WASHINGTON — A few weeks after saying it was still reviewing the specifics of the agreement, the American Bakers Association on Nov. 18 said it opposes the agreement made between the U.S. and Mexican governments to manage sugar imports.
“Any further controls placed on sugar supplies are not good for bakers or all other sugar users,” said Robb MacKie, president and chief executive officer of the A.B.A. “Apparently an 85% monopoly in the U.S. sugar market is not enough for domestic sugar producers.
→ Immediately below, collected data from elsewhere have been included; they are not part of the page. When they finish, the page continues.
Simulation summary

crystal	space group	system	lab value	method	remark	result
Co3Ir2	Immm	-	-	DFT-LDA	-	net magnetic moment μ 0.9 Bohr magnetons per atom
Pt2GeSi	Pmn21	-	-	DFT-LDA	-	cell volume per atom 15 Å³ per atom
ordered Si0.875Ge0.125	P-43m	-	-	GGA-PBE	-	maximum phonon frequency at Γ (simulation cell) 490.7 1/cm; ΔE_mix vs. Fd-3m Si and Fd-3m Ge 9.648 meV atom⁻¹
SnGe	P3m1	Mn substituting for Sn (site 3 of 4), 1 in 16	-	GGA-PBEsol	doubtful: the moment doesn't fit the electron count, so bands are partly filled on this k-mesh	net spin magnetization integrated over the cell 4.555 μ_B; max. atomic spin moment ms 3.521 μ_B
ordered Sn0.5Ge1.5SiN4	Pm	Si_{i}^{0}, supercell size: 28 atoms	-	PBEsol0	-	theoretical widest band gap in the vicinity of the Fermi level 1.597 eV; theoretical ε(lowest unoccupied) − ε(highest occupied) 1.597 eV
N2TaZr	P-6m2	V_{Ta}^{0}, 36-atom supercell, elemental reference states	-	SCAN	doubtful: it includes the strain energy of another functional's geometry	E_f 2.6 eV
BiLi2NbO6	R-3	-	-	GGA-PBEsol	-	Debye temperature from elastic constants 523.3 K
(100) AsBeLi surface	P4/nmm	11.3 Å slab	-	GGA-PBE	-	electron affinity χ 3.0 eV
AuIP2	Pmma	-	-	GGA-PBE	-	theoretical bandgap energy 0.0 eV
ZrCuSi2	P4/nmm	neutral Si vacancy (4-fold site), under -1% of biaxial strain in the (001) plane (on the ordered crystal's own axes), 32-atom cell	-	GGA-PBE	-	average outward displacement of the defect's nearest neighbors -0.077 angstrom; maximum atomic displacement in the host lattice 0.077 angstrom
Bi2SeTe2	-	Te_{Se}^{0} in a sheet, supercell of 35 atoms at an in-plane biaxial strain of -1%	-	GGA-PBEsol	-	electron affinity χ 4.4 eV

Their motives are simple — to create a 100% monopoly on sugar supplies in the U.S. It is a shame the federal government is such an enabler of this grab.”
The United States and Mexico on Oct. 27 agreed to avoid antidumping and countervailing duties on U.S. sugar imports from Mexico. The deal includes minimum prices for raw and refined sugar imports as well as volume and timing restrictions.
The draft agreement sets the minimum price for refined sugar imports from Mexico at 23.57c a lb and for raw sugar imports at 20.75c a lb. The deal also limits the amount of refined sugar imports and provides for timing of imports. As a result, preliminary duties will be suspended.
“These restrictions will cost sugar users billions over the coming years,” said Cory Martin, director of government relations for the A.B.A. “The suspension agreement curiously follows the flawed import policies prescribed by the sugar program, strictly controlling Mexico’s ability to fulfill U.S. sugar demand, especially in the early months of the sugar marketing year. This leaves bakers, food manufacturers and consumers to face potential shortages for decades to come. It’s a lose/lose situation for everyone except big sugar.
“The good news is that with a new Congress starting next year, the chances for reforming the current sugar program only increase. It’s only a matter of time before Congress sees through the sham that is current U.S. sugar policy.”